Step 1: Structural Check

Verify the skill has the required structure. Read the file and check each item:

STRUCTURAL CHECKLIST:
[ ] Valid YAML frontmatter (opens and closes with ---)
[ ] `name` field present and is a valid slug (lowercase, hyphenated)
[ ] `description` field present and non-empty
[ ] `metadata` field present with valid JSON
[ ] `metadata.clawdbot.emoji` is a single emoji
[ ] `metadata.clawdbot.requires.anyBins` lists real CLI tools
[ ] Title heading (# Title) immediately after frontmatter
[ ] Summary paragraph after title
[ ] "When to Use" section present
[ ] At least 3 main content sections
[ ] "Tips" section present at the end

Step 2: Frontmatter Quality

Description field audit

The description is the most impactful field. Evaluate it against these criteria:

DESCRIPTION SCORING:

[2] Starts with what the skill does (active verb)
    GOOD: "Write Makefiles for any project type."
    BAD:  "This skill covers Makefiles."
    BAD:  "A comprehensive guide to Make."

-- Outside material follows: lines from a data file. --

Compound & Space group & Case & Method & Result \\
\hline
rhombohedral NaGeCl$_{3}$ & #161 & - & LDA & CBM effective mass 1.06 m_e \\
tetragonal AlNi$_{5}$As & #123 & - & r2SCAN & density of states N(E) averaged over approximately E$_{F}$ ± 0.2 eV 0.190 states/eV per atom \\
Nb11Os & Immm & at 3 GPa & r2SCAN & density of states N(E) averaged over approximately E$_{F}$ ± 0.4 eV 1.056 states/eV per atom \\
RbCsTe & P4/nmm & - & SevenNet-0 (machine-learned potential) & c$_{44}$ 4.71 GPa; VRH Poisson's ratio 0.238; v$_{L}$ (polycrystal) 1.745 km/s; isotropic aggregate V$_{S}$ 1.023 km/s; Θ$_{D}$ (elastic) 89.38 K \\
hexagonal NbTiC$_{2}$ & #187 & - & LDA & density of states N(E) averaged over approximately E$_{F}$ ± 0.2 eV 0.289 states/eV per atom; average Fermi velocity 5.846 10⁵ m/s \\
cubic AuSr$_{2}$Sb & #225 & - & PBEsol & wavenumber of the lowest-lying optical phonon at the Brillouin zone centre (negative if imaginary) 44.44 cm-1; direction-averaged lattice contribution to the thermal conductivity at room temperature 0.806 W m-1 K-1; isotropic average of the lattice thermal conductivity tensor at room temperature in the absence of isotopic disorder 0.807 W m-1 K-1 \\
tetragonal CsRb$_2$KS$_2$ & P$\bar{4}$m2 & +3.6% uniaxial strain along [100], other dimensions held & PBEsol+D3(BJ) & computed E$_{g}$ (direct) 2.202 eV \\
orthorhombic Al$_{4}$PAs$_{3}$ & #25 & - & GFN1-xTB (tight binding) & Θ$_{D}$ (elastic) 353.0 K \\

[2] Includes trigger phrases ("Use when...")
    GOOD: "Use when setting up build automation, defining multi-target builds"
    BAD:  No trigger phrases at all

[2] Specific scope (mentions concrete tools, languages, or operations)
    GOOD: "SQLite/PostgreSQL/MySQL — schema design, queries, CTEs, window functions"
    BAD:  "Database stuff"

[1] Reasonable length (50-200 characters)
    TOO SHORT: "Make things" (no search surface)
    TOO LONG:  300+ characters (gets truncated)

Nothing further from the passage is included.